Ah, guacamole. So rich. So tasty. So perfect. So simple. And yet...so easy to ruin.
The golden rule of guacamole is "less is more," but lately I've been seeing this weird new trend where people throw whatever they want into a bowl, mash it up with some avocados, and call it guacamole. It seems everyone I know has a secret ingredient they swear by that makes their guacamole the "best guac ever."
Well, I am here to tell you you're wrong. Sorry. It's true, though.
What's that, you say? "But, Alanna, I have this great recipe! Everyone loves it! You see, what I do is add—"
Just stop. I know what you're going to say. And it's okay, really: I get it! The healthy-minded community tends to be a creative one, and of course, it's always great to experiment with different ingredients. But this trendy bastardization of guacamole has got to stop. #justsayno
Here is a definitive list of the ingredients that don't belong in guacamole: Greek yogurt, sour cream, chickpeas (Really? REALLY?), edamame (I can't), mayo, cottage cheese, fruit (some disagree with me on this one. They are still wrong), and nuts. Oh, and certainly not cauliflower rice. If you know someone who puts cauliflower rice in their guacamole—and you know who you are—you should bid them a good day and then un-friend them on Facebook, because no one needs that kind of topsy-turvy nonsense in their life.
I know some of you are happy to stand there and be wrong (I said good day, madam! P.S. We all know you put ranch on your pizza too), but for those of you who are dying to know how to make truly the best guacamole, I'll tell you everything you need to know.
The key to a perfect guacamole includes: avocados, diced white or red onion, 1 pinch salt, 1 to 2 jalapeños or Serrano peppers, lime juice, and cilantro. Reasonable additions include: tomatoes, cumin, cayenne pepper, chili powder, or garlic. Sometimes black pepper.

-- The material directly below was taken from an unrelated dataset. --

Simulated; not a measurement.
{"formula": "CBr3F", "space_group": "Pnma", "property": "electric field gradients and quadrupole couplings", "method": {"name": "r²SCAN+rVV10", "program": "dft", "known_error": "In our tests on 74 crystals, 83 quadrupole couplings of various elements lay typically 10% from the measured ones, and within 25% four times in five, though small ones can be far off."}, "notes": ["The gradients are for atoms at rest. Vzz is the tensor's principal value of largest size. A coupling is the size of eQVzz/h, for the isotope's tabulated quadrupole moment Q (Stone, IAEA, INDC(NDS)-0833, 2021). A site's number counts its element's sites in the structure's order.", "The remaining notes are on the crystal's structure and ground state.", "In a crystal of molecules, the gap in r²SCAN+rVV10 was typically 35 to 45% narrower than by G₀W₀ in our tests."], "structure": {"cell": {"a": 8.381, "b": 9.61, "c": 6.27}, "sites": [["C", "4c", 0.065, 0.25, 0.1058], ["Br", "4c", 0.2094, 0.25, 0.8631], ["Br", "8d", 0.0946, 0.0831, 0.2756], ["F", "4c", 0.4156, 0.25, 0.4695]], "relaxed_in": "r²SCAN+rVV10", "starting_structure": "a calculated one from the Materials Project"}, "values": {"sites": {"C": {"Vzz_1e21_V_per_m2": 1.27, "asymmetry": 0.11}, "Br1": {"Vzz_1e21_V_per_m2": 83.7, "asymmetry": 0.02, "Vzz_axis": "towards a neighbouring C", "isotope": "79Br", "quadrupole_coupling_size_MHz": 625, "highest_NQR_line_MHz": 312}, "Br2": {"Vzz_1e21_V_per_m2": 85.5, "asymmetry": 0.01, "Vzz_axis": "towards a neighbouring C", "isotope": "79Br", "quadrupole_coupling_size_MHz": 639, "highest_NQR_line_MHz": 319}, "F": {"Vzz_1e21_V_per_m2": 28.8, "asymmetry": 0.02}}}, "ground_state": {"method": "r²SCAN+rVV10", "program": "dft", "energy_above_hull_meV_per_atom": 198, "magnetic_order": "none"}, "notes_on_the_results": {"notes": ["By Löwdin's projections, Br1's p orbital along the axis of Vzz holds 1.14 electrons, and the two across it 1.94 each on average; Br2's p orbital along the axis of Vzz holds 1.14 electrons, and the two across it 1.94 each on average. These counts move charge from anions to cations, so they compare only between sites with like neighbours, and to about 0.03 electron. In our tests such counts followed large changes of a gradient, but not always those of about 10%."]}, "run_times": {"this_property": ["r²SCAN+rVV10 single point with electric field gradients (20 atoms, 72 k-points): 8 s on 16 vCPUs (AMD EPYC).", "r²SCAN+rVV10 single point (20 atoms, 72 k-points): 13 s on 16 vCPUs (AMD EPYC).", "Together these used 5.6 vCPU-minutes."]}}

That's it? That's it. Really!
Listen: I'm not telling you not to whip up some chickpeas in your blender and throw them in a bowl with some mashed avocado to serve at your next party or that if you're running low on avocado, you can't stretch out the recipe with some Greek yogurt. Have at it! (In fact, here's a good recipe.) All I ask is that you call it something different. Guacamole is literally the most perfect, flawless dish on the planet—why are you trying to destroy its good name with your wacky add-ins?
I'll step off my soapbox now. What do you think? Are there any other guacamole evangelists in the crowd, or am I totally off-base? What do you plan on putting in your guacamole for Cinco de Mayo on Monday? Let us know in the comments below or tweet us @Shape_Magazine!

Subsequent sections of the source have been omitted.